Return each line of the records holding the string "spin".

-*-*-

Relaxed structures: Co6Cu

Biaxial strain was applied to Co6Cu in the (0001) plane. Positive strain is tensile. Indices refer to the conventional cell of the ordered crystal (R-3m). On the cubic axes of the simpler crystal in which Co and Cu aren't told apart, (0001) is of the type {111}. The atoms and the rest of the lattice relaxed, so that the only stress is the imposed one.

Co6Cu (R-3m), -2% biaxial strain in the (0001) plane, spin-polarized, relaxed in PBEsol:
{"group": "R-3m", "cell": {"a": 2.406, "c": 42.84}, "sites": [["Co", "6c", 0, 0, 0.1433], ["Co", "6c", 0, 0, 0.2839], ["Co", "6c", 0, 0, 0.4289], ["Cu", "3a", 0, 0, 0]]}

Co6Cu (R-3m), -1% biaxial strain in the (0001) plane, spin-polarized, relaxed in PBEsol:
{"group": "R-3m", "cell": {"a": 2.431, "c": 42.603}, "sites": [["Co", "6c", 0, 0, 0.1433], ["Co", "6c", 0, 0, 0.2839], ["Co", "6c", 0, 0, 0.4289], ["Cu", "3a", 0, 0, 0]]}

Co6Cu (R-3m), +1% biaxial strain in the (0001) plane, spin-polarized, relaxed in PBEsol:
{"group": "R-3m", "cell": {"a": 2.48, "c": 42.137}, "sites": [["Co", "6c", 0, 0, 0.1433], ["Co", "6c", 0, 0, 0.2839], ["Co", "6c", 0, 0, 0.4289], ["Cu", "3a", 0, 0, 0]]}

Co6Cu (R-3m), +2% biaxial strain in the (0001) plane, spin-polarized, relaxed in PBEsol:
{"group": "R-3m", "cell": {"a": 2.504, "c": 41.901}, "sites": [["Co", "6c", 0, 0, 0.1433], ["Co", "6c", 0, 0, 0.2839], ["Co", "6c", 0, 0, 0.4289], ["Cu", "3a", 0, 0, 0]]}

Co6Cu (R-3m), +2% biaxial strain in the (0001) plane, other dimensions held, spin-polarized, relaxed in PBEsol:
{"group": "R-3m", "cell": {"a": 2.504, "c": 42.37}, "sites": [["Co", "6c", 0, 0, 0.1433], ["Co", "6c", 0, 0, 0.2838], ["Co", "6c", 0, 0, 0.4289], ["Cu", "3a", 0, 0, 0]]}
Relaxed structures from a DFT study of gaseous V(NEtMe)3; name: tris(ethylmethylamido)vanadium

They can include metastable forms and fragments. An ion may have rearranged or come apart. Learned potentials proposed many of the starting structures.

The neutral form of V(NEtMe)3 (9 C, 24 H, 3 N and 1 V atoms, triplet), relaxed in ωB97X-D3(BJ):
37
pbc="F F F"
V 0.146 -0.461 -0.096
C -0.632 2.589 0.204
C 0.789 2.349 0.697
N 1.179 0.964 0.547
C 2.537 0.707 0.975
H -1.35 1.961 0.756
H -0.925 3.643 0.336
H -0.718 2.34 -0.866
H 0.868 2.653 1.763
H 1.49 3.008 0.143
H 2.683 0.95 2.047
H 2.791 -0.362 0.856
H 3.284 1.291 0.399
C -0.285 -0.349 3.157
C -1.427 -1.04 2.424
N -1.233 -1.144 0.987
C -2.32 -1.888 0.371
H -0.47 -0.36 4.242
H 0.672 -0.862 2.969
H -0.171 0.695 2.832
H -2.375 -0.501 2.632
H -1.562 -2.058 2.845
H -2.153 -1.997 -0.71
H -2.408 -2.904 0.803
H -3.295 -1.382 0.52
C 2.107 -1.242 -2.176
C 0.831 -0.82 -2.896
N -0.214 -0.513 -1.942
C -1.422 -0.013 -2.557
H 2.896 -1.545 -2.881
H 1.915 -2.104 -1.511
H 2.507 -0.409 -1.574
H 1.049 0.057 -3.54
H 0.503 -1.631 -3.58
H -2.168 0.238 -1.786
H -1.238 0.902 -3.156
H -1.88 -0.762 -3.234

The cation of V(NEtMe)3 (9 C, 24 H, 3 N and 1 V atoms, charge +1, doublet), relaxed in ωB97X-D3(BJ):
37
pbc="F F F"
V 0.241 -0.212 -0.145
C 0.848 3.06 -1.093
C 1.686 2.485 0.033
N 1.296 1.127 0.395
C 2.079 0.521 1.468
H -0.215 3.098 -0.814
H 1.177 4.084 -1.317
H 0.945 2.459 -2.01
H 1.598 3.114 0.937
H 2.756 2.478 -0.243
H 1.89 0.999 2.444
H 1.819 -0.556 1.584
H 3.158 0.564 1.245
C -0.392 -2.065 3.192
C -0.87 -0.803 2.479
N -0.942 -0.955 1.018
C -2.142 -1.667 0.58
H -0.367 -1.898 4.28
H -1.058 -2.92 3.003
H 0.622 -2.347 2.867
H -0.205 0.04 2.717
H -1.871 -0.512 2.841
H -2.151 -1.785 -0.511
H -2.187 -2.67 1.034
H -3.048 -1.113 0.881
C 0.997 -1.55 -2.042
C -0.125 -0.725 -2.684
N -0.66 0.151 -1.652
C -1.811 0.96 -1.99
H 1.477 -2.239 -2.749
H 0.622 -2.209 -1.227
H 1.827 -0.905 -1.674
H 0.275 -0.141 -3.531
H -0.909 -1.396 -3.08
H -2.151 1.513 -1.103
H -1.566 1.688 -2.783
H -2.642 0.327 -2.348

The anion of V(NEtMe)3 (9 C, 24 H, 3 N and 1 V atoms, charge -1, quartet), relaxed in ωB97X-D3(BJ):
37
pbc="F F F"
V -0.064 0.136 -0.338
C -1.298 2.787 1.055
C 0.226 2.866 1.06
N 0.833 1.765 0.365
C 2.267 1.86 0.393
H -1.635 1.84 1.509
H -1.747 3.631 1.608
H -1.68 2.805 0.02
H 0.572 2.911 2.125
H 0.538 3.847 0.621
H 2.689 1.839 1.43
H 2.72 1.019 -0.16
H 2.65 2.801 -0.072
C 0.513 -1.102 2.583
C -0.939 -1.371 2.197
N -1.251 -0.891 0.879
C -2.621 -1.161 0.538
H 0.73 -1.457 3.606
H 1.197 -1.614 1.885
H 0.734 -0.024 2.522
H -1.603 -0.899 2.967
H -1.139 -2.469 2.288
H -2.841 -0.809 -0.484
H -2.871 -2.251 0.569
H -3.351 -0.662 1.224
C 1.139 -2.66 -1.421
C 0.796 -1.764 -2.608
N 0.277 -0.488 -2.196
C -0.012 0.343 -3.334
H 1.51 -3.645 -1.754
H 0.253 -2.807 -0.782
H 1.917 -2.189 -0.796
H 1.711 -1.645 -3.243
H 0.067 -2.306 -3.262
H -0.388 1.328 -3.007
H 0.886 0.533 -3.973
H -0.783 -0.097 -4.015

-*-*-

**Answer box:**
Co6Cu (R-3m), -2% biaxial strain in the (0001) plane, spin-polarized, relaxed in PBEsol:
Co6Cu (R-3m), -1% biaxial strain in the (0001) plane, spin-polarized, relaxed in PBEsol:
Co6Cu (R-3m), +1% biaxial strain in the (0001) plane, spin-polarized, relaxed in PBEsol:
Co6Cu (R-3m), +2% biaxial strain in the (0001) plane, spin-polarized, relaxed in PBEsol:
Co6Cu (R-3m), +2% biaxial strain in the (0001) plane, other dimensions held, spin-polarized, relaxed in PBEsol:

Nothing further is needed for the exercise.